What Is The Magic Trick

First, let's break down how this magic trick is performed.

Start by preparing 4 different playing cards. Split these 4 cards in half and stack the two halves together. Then, based on the number of characters in your name, move that many cards one by one from the top to the bottom.

Next, take the top 3 cards and insert them into the middle of the deck (random positions, same below). Then take out the top card and set it aside—this will be part of the final card combination.

After setting it aside, if you consider yourself from the south, insert the top card into the middle; if from the north, insert the top 2 cards into the middle; and if unsure, insert the top 3 cards into the middle.

Then, based on gender, boys discard the top card, and girls discard the top 2 cards.

Next, move 7 cards one by one from the top to the bottom.

Then repeat the following operation: move the first card to the bottom, discard the second card (now on top). Continue this until only one card remains in your hand.

At this moment, the remaining card in your hand and the card you set aside earlier will form a complete card.

Magic Trick Revelation

This magic trick relies on the theory of congruence. We need to prove that the final two selected cards are congruent $\mod 4$.

Let's demonstrate the changes in the card formation throughout the process.

STEP 1

For simplicity, let's assume these 4 cards are $A_1, A_2, A_3, A_4$. After splitting them in half and stacking them together, the deck becomes $A_1, A_2, A_3, A_4, A_1, A_2, A_3, A_4$. We can see that the distance between paired cards is 4.

STEP 2

Next, based on the number of characters in your name, moving the top cards to the bottom is a circular stack operation, which does not affect the distance between paired cards regardless of how many times it is executed.

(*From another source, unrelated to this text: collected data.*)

Simulation summary

## rock salt scandium nitride
r2SCANh results
calculated smallest valence-to-conduction band separation at the same k-point: 1.94 eV
volumetric mass density: 4.32 g/cc
measured: smallest direct gap = 2.1 eV (rock-salt), density = 4.298 g/cm³ (X-ray)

This step is a red herring, making people think that different name lengths result in different card formations. If you consider the deck as a "circle," you will see that this step does not change the card structure. For example, my name has 2 characters, so after moving two cards from the top to the bottom, the deck becomes $A_3, A_4, A_1, A_2, A_3, A_4, A_1, A_2$.

STEP 3

The next step is crucial. Insert the top 3 cards into the middle of the deck at random positions, then take the top card. It must be 3 cards because only then can the taken card pair with the card at the bottom. At this point, we only need to focus on the position of the card that pairs with the taken card; the positions of the other cards are irrelevant. Therefore, we can simplify the deck to $C, C, C, C, C, C, A$, where $A$ is the card we are focusing on for pairing.

STEP 4

With the above simplification, the next step of inserting cards based on the north or south does not affect the card formation. Since it is an insertion, the card $A$ we are focusing on remains at the bottom. Therefore, this is another red herring.

STEP 5

Next, boys discard the top card, and girls discard the top 2 cards. This results in two situations:

$$
\begin{align*}
\text{Boys} &\quad C, C, C, C, C, A \\
\text{Girls} &\qquad\; C, C, C, C, A
\end{align*}
$$

We will later prove that this difference is unimportant and can be smoothed out.

STEP 6

Move 7 cards one by one from the top to the bottom. This is still a "circular stack" operation that does not change the card structure, but its most important function is to move the bottom card to the correct position for the next step. After moving, the card formation becomes:

$$
\begin{align*}
\text{Boys} &\quad C, C, C, C, A, C \\
\text{Girls} &\qquad\; C, C, A, C, C
\end{align*}
$$

STEP 7

Repeat the following operation: move the first card to the bottom, discard the second card (now on top). Continue this until only one card remains in your hand.

This process is equivalent to continuously discarding cards with $\mod 2 \equiv 0$ positions from the circle (assuming the position index starts from 1). We find that boys only need to do this once for the card formation to become $C, C, A, C, C$, the same as the girls' card formation. Therefore, we only need to look at the changes in the girls' card formation:

$$
\begin{align*}
\text{1st time} \quad & A, C, C, C \\
\text{2nd time} \quad & C, C, A \\
\text{3rd time} \quad & A, C \\
\text{4th time} \quad & A
\end{align*}
$$

You can see that the final remaining card is the one that can pair successfully.

Conclusion

This magic trick is essentially a mathematical problem with some red herrings. Once we strip away these misleading steps and focus on the simplified structure of the problem, everything becomes very clear. Magic, after all, is just like this!